I’ve been trying to do this for a couple of months now and in all honesty dear reader, I didn’t manage to do it much. I forgot to put on my glitter in the morning. Instead of grabbing an exciting outfit I would pick the one that was closest and comfiest. I’d forget to stim, and have to try to plan it into my day, which took more effort than it saved. I started to feel discouraged. Is it really so damn hard to live authentically? To act on what I thought were my basic impulses?? Why was I having to try so fucking hard to be me? Sometimes I’d even plan to go big and be sparkly for a specific event, and the time would come to get ready and all I’d want was to crawl back into my sweatpants and go to bed.

It was incredibly discouraging.

I’ve been spending a lot of time in recent years trying to understand how I can live up to my values and morals without destroying myself in the process with impossible expectations, and the idea of being truly myself, open and vulnerable, seemed like something that could positively impact the world around me by modeling good self-care and joyful neurodivergence while also satisfying my own needs. Was I so bad at being a good person that I couldn’t even do the cop-out easy version of it?

Ok that might be a bit of an overreaction to feeling less than up to putting on glitter, but honestly, that’s where my brain went and I was scared to start poking at why I was having such a challenge with this. So I just kept puttering along and trying to remind myself and adding it to my calendar, then not doing what I told myself to do, and feeling really shitty about myself. Classic.

Over time I started to notice that what I really wanted to do most of the time was to wear a frickin’ onesie and spend no time at all getting ready for anything. I wanted to be comfortable, efficient, and practical. Which felt…boring. It felt like the “real me” or the “unmasked me” should be more subversive or more noticeable or look less like they were just going to take a nap 90% of the time.
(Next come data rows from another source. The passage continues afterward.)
{"formula": "MgF2", "sg": "No. 205", "xc": "DFT-r2SCAN", "remark": "without LO-TO splitting", "highest Γ-point phonon frequency [1/cm]": 475, "measured": "MgF2 (rutile, P42/mnm): highest zone-centre phonon 511.2 cm⁻¹ (single crystal, 300 K, Raman spectroscopy)"}
{"formula": "Rb4HCl2Br", "sg": "No. 10", "case": "uniaxial strain ∥ [100]: +1%", "xc": "PBEsol+D3(BJ)", "remark": "without LO-TO splitting", "highest Γ-point phonon frequency [1/cm]": 478}
{"formula": "MgLaZn", "sg": "No. 189", "xc": "DFT-HSE06", "remark": "without LO-TO splitting", "highest Γ-point phonon frequency [1/cm]": 242}
{"formula": "InS", "sg": "No. 194", "xc": "r²SCAN+D3(BJ)", "remark": "without LO-TO splitting", "highest Γ-point phonon frequency [1/cm]": 296, "measured": "InS (Pnnm): highest zone-centre phonon 317.6 cm⁻¹ (single crystal, 300 K, Raman scattering)"}
{"formula": "Sr3SSe2", "sg": "P-3m1", "case": "-0.5% uniaxial strain along [1-100]", "xc": "HISS", "remark": "without LO-TO splitting", "highest Γ-point phonon frequency [1/cm]": 241}
{"formula": "CsSrBiBr6", "sg": "No. 149", "xc": "DFT-r2SCAN", "remark": "without LO-TO splitting", "highest Γ-point phonon frequency [1/cm]": 159}
{"formula": "Ca2Au2PSb", "sg": "P3m1", "case": "at 4 GPa", "xc": "DFT-PBEsol", "remark": "without LO-TO splitting", "highest Γ-point phonon frequency [1/cm]": 241}
{"formula": "InAl3Sb2P2", "sg": "No. 156", "case": "uniaxial strain ∥ [1-100]: +0.5%", "xc": "PET-MAD-S 1.6 (machine-learned potential)", "remark": "without LO-TO splitting", "highest Γ-point phonon frequency [1/cm]": 426}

I guess I just wanted my maskless face to be more exciting, or at the very least be something that people noticed and cared about. It made me question if I had been actually masking all along or if I was just making things up. The idea of not masking anymore was not just for me, it was also something that I wanted to do to demonstrate to others that they were safe not to mask around me, to teach people about autism, to work on making the world more appropriate for more people. Wearing sweatpants just felt like it wasn’t doing any of that.

So here’s the epiphany that might be very obvious and not very exciting to anyone else: masking looks like a lot of things, but then again so does NOT masking. There will be times where not masking means being A LOT. There will also be times where not masking means being open about how tired and grumpy and overwhelmed I am. Neither one of those is better than the other. When I wrote my goals I was in a season (I have picked up that language from my goal planner and I find it immensely cheesey and weirdly religiously tinged but here I am, using it) of excess. I wanted excuses to dress up. I was feeling drawn to color and light.

And then I dove deep into a lot of goals and my energy was directed elsewhere: I was managing health concerns and money stress and a lot of relationships, and unsurprisingly my impulse was comfort and quiet. Not masking means responding honestly to the things that are happening around you. There is nothing less subversive about wearing fucking sweatpants and no bra. Modeling what it means to be constantly exhausted and not hide it is part of the resistance. Showing other people that you are responding to your challenges by resting and caring for yourself is subversive. These are the quiet skills that so few of us have, which makes them all the more important to demonstrate.

So fuck it. I’m proud of how I’ve been not masking in the last six months. I’ve gone braless more times than I can count. I wear mismatched socks. I look like a total slob. And that’s what has allowed me to continue functioning. I’m good with it.